How Important Is Home Field Advantage?

Originally published at DFSEdge.

I’ve touched on the existence and importance of Home Field Advantage briefly in the past, and I make frequent mention of it in my Strong Play articles, but we’ve yet to really dig in to see exactly how relevant of a factor it is.  A recent tweet from reader Greg Richards (@GRich25) has bumped home field advantage up on my to-do list, so today we’re going to check it out.

In mentioning why I wasn’t too crazy about Mike Minor against the Nationals a couple days ago, I brought up how Minor would be on the road.  Greg replied with, “Is there data somewhere to support that? Intuitively that seems of less importance to me in baseball.”  I noted that, while the crowd or extreme weather may play a more important role in, say, football, that one could hypothesize that home field advantage is “more important in MLB since NFL/NBA/NFL fields are all pretty uniform.”  The three point line is always the same distance from the hoop.  The red zone is always 20 yards long.  Something about hockey.

In baseball, though, no two parks are the same.  The infield diamond is uniform and the foul lines are straight, and that’s about it.  Outfields, fences, foul ground, everything else is different. I’d actually wager that the more unique a park is, the more advantage the home field gains.  It’s a lot easier for Brandon Barnes to navigate that hill in center field than it is for Leonys Martin when he visits Minute Maid.  I may try to look at this in the future, in addition to a few other HFA iterations that I have suspicions about, but for today we’ll stick with the basics.  Does home field advantage exist, and if it does, to what extent?

Home Field Advantage for Hitters

You can get a rough estimate for home field advantage just by comparing league-wide home and road numbers, but when there’s a better method that’s going to give us more accurate results, I like to use it.

Warning: Boring Methodology Ahead.

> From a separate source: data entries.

With PBEsol on HSE06 bands + spin-orbit coupling, we obtain for antifluorite sodium monosulfide a mean mobility of electrons over crystal directions at 300 K of 85.49 cm²/(V s), a mean electron mobility in the plane of strain at 300 K of 85.49 cm²/(V s) and an electron mobility μe normal to the strain plane at 300 K of 85.49 cm²/(V s).
Calculations on HgMgBi (space group P4/nmm) with DFT-r2SCAN yield a formation energy per atom of -0.1 eV atom⁻¹.
Calculations on rock-salt SrTe (space group Fm-3m) (+2.4% biaxial strain in the (110) plane, other dimensions held) with DFT-PBE (remark: doubtful) yield a me* of 0.37 mₑ.
Calculations on ordered Sc₀.₅Al₀.₅N (space group P4/mmm) with B3LYP yield a calculated lowest direct band-gap energy E_dir of 2.288 eV.
With PET-OMAD-S (machine-learned potential), we obtain for Mg4TeSe3 (space group Cm) a Voigt–Reuss–Hill shear modulus of 12.56 GPa, a Hill Young's modulus EH of 34.35 GPa, a highest Gamma-point phonon wavenumber of the calculated cell of 297.1 1/cm, a mixing energy relative to MgTe and MgSe in the P63mc structure of 14.4 meV/atom, a νH of 0.368 and a polycrystalline longitudinal sound velocity of 4.175 km/s.
Calculations on ZrNbCN (space group I4₁md) with PET-OMat-S (machine-learned potential) (remark: without LO-TO splitting) yield a highest Γ-point phonon frequency of 603 1/cm.
With DFT-PBEsol, we obtain for NaAs₃ (space group R3̄m) a density of 3.112 g/cm3, an avg. NN distance rNN of 2.447 Å, an a-axis lattice constant of 5.147 Å, a lattice constant c of 17.29 Å and an average distance from the As site to its first coordination shell of 2.249 Å.
Experiment gives KCl (Fm-3m) a volume of 31.15 Å³/atom (diffraction). Calculations on muriate of potash with DFT (LDA) yield a cell volume per atom of 28 Å3/atom.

Skip Ahead If You Just Want the Results.

To determine home field advantage, I focused on a recent three-year stretch of data and compared each individual hitter’s line in his home park with every individual road park he played in that year.  I then take a weighted average (using the harmonic mean of a player’s plate appearances in his home and road park pair as the weight to combat sample size issues) of all of these data points to find how much differently hitters perform between their home and a random road park.  While it doesn’t make much of a difference, I’ve also park-adjusted all the relevant stats using my own platoon park factors.

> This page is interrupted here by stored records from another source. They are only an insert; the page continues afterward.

{"compound": "NiCoFe₂", "space_group": "F4̄3m", "method": "r²SCAN", "density ρ [g/cm3]": 8.40, "formation energy ΔE_cp relative to the most competing phases [meV per atom]": 176, "cohesive energy [eV/atom]": 4.66, "N(E_F) [per eV per atom]": 1.40}
{"compound": "Cu₂SbTeSe₂(121) surface", "space_group": "Imm2", "method": "r²SCAN", "γ_surf [J m-2]": 0.15}
{"compound": "Sn₂O", "space_group": "R3̄m", "method": "r²SCAN", "density ρ [g/cm3]": 4.41, "formation energy ΔE_cp relative to the most competing phases [meV per atom]": 390, "cohesive energy [eV/atom]": 3.67, "N(E_F) [per eV per atom]": 0.07}
{"compound": "Al₄Co₂O₉", "space_group": "P3̄c1", "method": "evGW0", "computed band gap E_g [eV]": 4.03}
First-principles data

Compound; Symmetry; Case; Method; Remark; Result
cubic NaLaOsH6; F-43m, No. 216; calcium atom occupying a sodium lattice site, 1/8 substitution; HSE06; doubtful; "total spin moment m_s of the cell 0.250 Bohr magnetons; maximum local spin moment 0.016 Bohr magnetons"
SnPtO4; I41md; (110) surface, 4.6 Å film; LDA; -; EA 6.5 eV
tetragonal GaAl4P2As3 (1 0 0) surface; I-4m2, No. 119; slab thickness = 5.9 Å; PBEsol; -; surface energy γ 0.9 J/m^2
orthorhombic CoSn4 (1 1 0) surface; Ccce, No. 68; slab thickness = 5.4 Å; HSE06; -; DOS near E_F (about ±0.2 eV) 0.428 states/eV per atom
cubic NbCo4Ni; F-43m, No. 216; neutral antisite nickel on the cobalt sublattice, 24 atoms per supercell, pure elements as reference; SevenNet-l3i5 (machine-learned potential); -; defect formation energy -0.3 eV
tetragonal RbK2OsO4; I-4m2, No. 119; -; r²SCAN; -; magnetization M 0.1 μB per atom
tetragonal Zr4TaC4; I4/m, No. 87; -; PBEsol; -; calculated band gap 0.0 eV
TiTaMoAl; P4mm; (110) surface, 11.5 Å film; r²SCAN; -; "average nearest-neighbour interatomic distance 2.699 Å; z_max − z_min of the slab's atomic positions 9.683 Å; shortest interatomic contact 2.627 Å"
orthorhombic Ta2Ti3C5 (0 1 0) surface; Immm, No. 71; slab thickness = 8.7 Å; HSE06; -; work function 3.8 eV
tetragonal Ba2AgSbO6 (1 0 0) surface; I4/m, No. 87; slab thickness = 11.2 Å; HSE03; -; ionization potential 6.4 eV
tetragonal NbOBr3; P-42_1m, No. 113; neutral bromine vacancy (1-fold site), 40 atoms per supercell; LDA; -; "calculated largest eigenvalue gap in the neighborhood of the Fermi level 1.483 eV; calculated energy gap between occupied and unoccupied states 0.186 eV"
Ta2WCu; -; (110) thin film, ~9 Å thick, outermost Cu replaced by Ag; LDA; -; DOS near E_F (about ±0.2 eV) 0.845 states/eV per atom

It’s Safe to Come Out Now.  Boring Methodology Section Over.

Now onto the fun part: the results.  Below is a table with seven stats and the differences between them when a hitter is at home versus on the road.

Home Field Advantage for Hitters
0.008 0.012 0.017 0.029 0.2% -1.0% 0.4%

As you can see, home field advantage absolutely exists, but the results are relatively modest.  A player will hit eight points better at home than he will on the road and OPS nearly 30 points better.

Home Field Advantage for Pitchers

Because of some data issues, the pitcher numbers weren’t park adjusted.  For hitters, the park adjustment reduced the effects by 10% on average, so keep in mind that these effects may be slightly overstated.

Home Field Advantage for Pitchers
-0.013 -0.016 -0.026 -0.042 -0.3% +1.0% -0.6%

The results for pitchers are larger than they are for hitters but still relatively modest.  Pitchers cut 13 points off their batting averages and, perhaps most notably, add a point to their strikeout percentage.

Closing Thoughts

When accounting for home field advantage, don’t make the mistake of taking the full figures in the tables above off of a player’s full-season line.  A player who is hitting .308 overall this year will not hit .300 on the road.  You have to cut that .008 figure in half since his seasonal line is composed of both home a road games.  So a .308 hitter overall would hit .304 on the road and .312 at home.  That limits the usefulness of including home field advantage to decide which hitters to draft, but the effects are there and are worthwhile to include in a comprehensive evaluation of the contextual factors facing a player on any given day.